* _TASK DESCRIPTION_: Each line below containing the word "from" needs to be shown.

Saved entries
---------------
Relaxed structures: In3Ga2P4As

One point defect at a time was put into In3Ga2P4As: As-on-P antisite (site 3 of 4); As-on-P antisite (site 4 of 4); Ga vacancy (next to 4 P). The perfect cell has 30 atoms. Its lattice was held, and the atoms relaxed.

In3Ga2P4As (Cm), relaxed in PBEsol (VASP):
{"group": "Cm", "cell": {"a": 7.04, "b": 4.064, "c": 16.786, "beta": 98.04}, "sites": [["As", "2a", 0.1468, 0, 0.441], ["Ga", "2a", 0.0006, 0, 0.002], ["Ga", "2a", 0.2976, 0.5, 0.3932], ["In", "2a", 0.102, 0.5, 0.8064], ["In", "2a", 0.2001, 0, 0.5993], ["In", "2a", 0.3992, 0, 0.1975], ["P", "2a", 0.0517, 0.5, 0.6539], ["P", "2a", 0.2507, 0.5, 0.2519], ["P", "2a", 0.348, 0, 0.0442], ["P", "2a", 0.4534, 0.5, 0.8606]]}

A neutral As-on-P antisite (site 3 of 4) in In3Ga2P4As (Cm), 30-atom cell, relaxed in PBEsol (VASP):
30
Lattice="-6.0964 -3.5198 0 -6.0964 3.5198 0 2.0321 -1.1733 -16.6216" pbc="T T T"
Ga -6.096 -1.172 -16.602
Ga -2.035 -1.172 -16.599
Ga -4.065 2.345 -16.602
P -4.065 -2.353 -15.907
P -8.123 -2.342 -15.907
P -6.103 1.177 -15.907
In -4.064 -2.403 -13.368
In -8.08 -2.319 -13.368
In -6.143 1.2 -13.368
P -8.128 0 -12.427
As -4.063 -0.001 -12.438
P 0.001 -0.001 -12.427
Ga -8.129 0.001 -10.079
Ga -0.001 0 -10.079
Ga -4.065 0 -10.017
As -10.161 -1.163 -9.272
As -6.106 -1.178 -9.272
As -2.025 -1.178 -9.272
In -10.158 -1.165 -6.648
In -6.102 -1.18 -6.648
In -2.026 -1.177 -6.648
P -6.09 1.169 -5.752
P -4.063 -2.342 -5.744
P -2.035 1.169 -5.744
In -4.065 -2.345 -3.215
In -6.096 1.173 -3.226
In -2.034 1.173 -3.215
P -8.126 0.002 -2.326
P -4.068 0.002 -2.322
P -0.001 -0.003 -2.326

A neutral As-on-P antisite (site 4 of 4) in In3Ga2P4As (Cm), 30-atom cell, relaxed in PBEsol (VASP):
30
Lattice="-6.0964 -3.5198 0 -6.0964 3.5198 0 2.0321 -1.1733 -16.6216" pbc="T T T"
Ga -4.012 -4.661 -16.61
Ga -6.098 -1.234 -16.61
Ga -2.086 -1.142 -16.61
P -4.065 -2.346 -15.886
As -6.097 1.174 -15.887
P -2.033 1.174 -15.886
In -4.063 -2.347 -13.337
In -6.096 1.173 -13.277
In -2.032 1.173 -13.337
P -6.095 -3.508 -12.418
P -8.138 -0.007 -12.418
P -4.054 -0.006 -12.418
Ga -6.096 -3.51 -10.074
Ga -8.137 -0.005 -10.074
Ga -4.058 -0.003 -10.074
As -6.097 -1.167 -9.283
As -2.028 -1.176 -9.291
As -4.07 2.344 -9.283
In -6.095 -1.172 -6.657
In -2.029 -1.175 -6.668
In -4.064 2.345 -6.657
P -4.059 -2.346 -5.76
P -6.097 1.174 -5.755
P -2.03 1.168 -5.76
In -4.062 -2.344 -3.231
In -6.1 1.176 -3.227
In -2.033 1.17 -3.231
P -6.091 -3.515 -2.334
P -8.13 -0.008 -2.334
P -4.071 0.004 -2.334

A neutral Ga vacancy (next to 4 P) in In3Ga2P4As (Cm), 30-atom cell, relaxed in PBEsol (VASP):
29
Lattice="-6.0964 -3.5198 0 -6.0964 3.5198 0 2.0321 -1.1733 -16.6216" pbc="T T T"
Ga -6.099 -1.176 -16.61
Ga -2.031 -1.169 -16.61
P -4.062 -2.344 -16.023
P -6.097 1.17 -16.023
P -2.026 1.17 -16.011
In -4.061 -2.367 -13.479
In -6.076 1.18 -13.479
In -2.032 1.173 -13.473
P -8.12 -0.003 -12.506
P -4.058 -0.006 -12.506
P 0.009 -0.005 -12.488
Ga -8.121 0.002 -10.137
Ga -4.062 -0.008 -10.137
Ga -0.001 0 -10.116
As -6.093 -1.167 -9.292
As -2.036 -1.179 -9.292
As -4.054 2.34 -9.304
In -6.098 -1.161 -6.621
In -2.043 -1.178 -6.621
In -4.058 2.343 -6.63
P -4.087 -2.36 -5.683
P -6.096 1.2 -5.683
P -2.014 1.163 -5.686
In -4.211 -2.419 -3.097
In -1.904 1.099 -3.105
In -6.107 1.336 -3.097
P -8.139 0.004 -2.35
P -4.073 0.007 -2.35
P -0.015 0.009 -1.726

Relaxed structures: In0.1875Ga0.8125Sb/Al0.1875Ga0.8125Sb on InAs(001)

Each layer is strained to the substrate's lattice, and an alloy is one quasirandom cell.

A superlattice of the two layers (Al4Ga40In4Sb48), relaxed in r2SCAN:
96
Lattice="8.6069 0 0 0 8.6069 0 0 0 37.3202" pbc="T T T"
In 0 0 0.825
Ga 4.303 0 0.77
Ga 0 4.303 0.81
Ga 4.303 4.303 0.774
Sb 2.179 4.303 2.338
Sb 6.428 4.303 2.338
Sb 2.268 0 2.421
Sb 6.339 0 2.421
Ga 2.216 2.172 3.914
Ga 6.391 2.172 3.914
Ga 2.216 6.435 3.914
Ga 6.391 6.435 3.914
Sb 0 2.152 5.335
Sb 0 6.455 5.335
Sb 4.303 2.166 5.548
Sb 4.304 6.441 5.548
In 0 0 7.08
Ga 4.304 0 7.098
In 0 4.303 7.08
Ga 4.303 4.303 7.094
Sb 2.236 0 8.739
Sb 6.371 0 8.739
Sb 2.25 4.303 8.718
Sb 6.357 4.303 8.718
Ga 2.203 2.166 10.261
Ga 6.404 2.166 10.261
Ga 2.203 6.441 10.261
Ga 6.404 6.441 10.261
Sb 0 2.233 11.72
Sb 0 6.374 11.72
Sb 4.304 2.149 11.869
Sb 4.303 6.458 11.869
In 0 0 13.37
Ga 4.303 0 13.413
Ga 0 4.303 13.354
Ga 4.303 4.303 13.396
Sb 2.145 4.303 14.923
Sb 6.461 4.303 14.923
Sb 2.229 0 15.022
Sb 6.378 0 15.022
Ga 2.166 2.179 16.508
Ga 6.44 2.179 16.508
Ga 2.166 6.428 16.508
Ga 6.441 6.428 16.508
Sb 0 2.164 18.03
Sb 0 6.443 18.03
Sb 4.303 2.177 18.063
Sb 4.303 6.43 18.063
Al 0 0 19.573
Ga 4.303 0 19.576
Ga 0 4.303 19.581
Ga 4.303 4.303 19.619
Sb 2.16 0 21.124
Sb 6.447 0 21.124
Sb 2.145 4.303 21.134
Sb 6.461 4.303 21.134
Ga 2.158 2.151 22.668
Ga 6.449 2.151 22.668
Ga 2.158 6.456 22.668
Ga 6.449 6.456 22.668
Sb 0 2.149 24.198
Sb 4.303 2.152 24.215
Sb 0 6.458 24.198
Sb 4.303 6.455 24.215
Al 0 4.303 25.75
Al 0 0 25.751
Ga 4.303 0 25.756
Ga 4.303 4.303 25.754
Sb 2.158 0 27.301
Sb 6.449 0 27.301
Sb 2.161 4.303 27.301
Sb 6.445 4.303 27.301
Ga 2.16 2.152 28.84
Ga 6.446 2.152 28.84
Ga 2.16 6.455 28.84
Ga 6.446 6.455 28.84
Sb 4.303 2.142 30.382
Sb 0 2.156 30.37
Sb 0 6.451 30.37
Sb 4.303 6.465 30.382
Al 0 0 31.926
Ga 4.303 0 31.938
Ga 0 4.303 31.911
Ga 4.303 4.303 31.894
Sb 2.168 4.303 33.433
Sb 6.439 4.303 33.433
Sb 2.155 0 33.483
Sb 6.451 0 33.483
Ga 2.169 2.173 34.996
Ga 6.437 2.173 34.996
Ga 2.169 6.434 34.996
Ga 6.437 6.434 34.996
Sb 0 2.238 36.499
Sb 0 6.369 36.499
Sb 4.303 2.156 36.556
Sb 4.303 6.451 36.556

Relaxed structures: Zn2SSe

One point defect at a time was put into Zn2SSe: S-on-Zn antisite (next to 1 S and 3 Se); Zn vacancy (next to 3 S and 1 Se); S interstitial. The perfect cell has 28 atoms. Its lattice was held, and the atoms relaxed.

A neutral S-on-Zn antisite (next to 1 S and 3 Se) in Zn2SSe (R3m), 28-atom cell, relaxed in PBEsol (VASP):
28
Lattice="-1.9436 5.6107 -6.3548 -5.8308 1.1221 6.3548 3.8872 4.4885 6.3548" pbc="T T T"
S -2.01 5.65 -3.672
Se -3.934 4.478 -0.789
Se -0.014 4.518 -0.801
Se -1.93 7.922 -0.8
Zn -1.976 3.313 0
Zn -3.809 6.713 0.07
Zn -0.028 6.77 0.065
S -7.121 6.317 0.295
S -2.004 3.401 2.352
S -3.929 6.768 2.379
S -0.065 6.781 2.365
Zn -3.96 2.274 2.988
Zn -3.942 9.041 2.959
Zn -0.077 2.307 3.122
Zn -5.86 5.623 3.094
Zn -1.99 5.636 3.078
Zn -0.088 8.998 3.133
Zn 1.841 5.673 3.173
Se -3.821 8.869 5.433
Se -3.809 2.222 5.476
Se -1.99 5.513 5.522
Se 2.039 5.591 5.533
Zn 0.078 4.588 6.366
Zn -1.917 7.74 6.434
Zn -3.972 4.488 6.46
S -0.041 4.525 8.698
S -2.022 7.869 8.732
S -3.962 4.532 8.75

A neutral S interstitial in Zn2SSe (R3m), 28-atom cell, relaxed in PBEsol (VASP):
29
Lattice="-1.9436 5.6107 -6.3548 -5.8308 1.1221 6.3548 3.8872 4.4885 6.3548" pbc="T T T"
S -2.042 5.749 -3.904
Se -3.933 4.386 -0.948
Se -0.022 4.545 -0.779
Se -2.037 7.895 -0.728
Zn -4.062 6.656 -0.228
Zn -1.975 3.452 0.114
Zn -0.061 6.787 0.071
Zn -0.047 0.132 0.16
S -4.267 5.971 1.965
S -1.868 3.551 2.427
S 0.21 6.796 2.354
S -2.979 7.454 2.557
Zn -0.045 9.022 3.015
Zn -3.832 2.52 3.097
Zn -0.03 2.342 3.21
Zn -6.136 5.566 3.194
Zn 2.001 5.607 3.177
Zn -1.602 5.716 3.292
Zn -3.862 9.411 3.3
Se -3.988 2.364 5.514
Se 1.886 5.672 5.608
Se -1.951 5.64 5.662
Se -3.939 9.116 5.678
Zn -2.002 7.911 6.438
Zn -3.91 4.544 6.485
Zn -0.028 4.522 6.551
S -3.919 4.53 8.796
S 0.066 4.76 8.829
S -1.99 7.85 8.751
---------------
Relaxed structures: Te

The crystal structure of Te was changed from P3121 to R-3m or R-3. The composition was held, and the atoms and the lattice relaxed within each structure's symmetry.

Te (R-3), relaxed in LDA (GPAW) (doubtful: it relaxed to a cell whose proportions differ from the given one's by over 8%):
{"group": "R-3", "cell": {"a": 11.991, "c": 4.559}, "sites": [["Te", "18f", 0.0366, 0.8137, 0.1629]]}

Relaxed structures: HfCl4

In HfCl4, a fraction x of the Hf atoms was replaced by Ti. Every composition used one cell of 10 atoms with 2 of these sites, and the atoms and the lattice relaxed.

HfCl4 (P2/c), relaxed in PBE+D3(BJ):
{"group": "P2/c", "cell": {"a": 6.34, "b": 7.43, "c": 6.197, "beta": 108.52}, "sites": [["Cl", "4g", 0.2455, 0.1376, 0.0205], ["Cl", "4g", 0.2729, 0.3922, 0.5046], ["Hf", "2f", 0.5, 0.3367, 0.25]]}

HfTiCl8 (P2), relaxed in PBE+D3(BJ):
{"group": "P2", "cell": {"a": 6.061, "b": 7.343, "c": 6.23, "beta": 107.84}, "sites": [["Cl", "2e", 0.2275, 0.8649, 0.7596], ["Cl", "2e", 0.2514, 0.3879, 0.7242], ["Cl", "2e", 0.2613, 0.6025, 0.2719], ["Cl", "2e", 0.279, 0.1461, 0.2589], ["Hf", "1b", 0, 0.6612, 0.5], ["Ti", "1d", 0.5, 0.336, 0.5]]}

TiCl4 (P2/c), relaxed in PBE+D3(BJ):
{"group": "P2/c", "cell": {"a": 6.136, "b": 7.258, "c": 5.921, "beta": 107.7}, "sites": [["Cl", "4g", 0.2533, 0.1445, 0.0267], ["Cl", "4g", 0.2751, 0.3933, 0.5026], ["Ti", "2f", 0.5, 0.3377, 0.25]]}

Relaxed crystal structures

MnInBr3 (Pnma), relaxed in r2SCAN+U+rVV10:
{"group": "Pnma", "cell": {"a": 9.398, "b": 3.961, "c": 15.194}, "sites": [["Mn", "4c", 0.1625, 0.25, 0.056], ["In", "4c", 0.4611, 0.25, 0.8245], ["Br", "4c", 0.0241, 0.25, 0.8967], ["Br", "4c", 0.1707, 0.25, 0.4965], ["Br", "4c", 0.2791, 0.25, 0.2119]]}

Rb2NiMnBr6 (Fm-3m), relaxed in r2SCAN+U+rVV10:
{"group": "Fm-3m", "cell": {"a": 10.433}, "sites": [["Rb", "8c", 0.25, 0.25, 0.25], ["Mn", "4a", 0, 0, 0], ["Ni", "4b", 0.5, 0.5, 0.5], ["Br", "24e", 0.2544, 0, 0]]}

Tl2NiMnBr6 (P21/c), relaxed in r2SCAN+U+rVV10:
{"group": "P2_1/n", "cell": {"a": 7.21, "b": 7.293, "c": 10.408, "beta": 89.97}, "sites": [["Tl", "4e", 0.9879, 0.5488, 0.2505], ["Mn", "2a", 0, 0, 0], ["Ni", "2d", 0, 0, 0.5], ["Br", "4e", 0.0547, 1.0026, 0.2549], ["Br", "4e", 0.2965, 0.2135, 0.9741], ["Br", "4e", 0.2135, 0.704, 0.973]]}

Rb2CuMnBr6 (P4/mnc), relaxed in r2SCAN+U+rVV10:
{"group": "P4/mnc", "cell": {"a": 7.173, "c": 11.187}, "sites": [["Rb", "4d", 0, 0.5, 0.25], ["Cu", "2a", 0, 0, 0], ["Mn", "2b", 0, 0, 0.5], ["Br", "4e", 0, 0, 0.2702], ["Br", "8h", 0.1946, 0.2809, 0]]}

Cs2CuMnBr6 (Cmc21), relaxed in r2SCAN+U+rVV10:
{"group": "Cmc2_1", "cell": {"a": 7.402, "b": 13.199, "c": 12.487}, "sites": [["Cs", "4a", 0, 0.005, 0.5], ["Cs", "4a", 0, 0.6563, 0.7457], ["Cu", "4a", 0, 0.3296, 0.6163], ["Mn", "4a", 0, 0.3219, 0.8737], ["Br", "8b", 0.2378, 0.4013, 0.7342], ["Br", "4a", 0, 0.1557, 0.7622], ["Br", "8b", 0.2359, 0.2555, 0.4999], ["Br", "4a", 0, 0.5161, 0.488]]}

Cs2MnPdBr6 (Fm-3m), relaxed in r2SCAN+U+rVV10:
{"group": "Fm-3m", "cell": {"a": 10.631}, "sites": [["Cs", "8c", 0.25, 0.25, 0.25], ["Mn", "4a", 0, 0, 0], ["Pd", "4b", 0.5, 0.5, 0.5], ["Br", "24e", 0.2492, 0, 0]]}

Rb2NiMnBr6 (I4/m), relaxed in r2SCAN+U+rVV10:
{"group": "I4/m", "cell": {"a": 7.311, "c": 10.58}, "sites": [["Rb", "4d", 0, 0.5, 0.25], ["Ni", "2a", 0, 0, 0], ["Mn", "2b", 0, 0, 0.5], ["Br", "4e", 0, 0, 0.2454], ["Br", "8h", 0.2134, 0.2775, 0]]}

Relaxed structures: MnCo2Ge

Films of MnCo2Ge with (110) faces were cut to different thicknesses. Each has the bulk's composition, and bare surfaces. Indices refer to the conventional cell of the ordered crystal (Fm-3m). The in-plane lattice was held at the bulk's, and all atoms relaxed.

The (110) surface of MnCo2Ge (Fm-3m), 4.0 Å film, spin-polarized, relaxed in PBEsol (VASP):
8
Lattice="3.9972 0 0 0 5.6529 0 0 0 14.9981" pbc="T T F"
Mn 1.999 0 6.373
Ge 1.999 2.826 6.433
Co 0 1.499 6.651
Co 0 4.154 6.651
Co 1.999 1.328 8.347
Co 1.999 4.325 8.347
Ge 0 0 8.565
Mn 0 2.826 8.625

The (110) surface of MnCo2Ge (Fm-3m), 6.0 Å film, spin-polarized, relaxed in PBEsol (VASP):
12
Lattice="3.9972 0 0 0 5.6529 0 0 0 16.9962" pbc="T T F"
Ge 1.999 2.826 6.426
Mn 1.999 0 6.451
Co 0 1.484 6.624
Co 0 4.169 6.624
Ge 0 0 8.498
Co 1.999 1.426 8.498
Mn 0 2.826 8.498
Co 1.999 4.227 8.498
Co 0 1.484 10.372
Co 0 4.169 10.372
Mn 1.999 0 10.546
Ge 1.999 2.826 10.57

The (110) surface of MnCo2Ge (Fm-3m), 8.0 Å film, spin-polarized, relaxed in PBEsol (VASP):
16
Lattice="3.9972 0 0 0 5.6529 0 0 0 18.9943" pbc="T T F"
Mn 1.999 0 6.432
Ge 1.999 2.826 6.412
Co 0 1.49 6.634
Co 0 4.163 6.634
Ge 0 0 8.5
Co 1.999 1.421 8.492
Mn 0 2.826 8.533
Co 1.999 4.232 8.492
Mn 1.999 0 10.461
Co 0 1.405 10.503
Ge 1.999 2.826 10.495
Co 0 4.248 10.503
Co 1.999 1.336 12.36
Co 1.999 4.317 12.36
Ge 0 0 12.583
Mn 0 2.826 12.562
---------------
* _EXERCISE RESULT_:
The crystal structure of Te was changed from P3121 to R-3m or R-3. The composition was held, and the atoms and the lattice relaxed within each structure's symmetry.
Te (R-3), relaxed in LDA (GPAW) (doubtful: it relaxed to a cell whose proportions differ from the given one's by over 8%):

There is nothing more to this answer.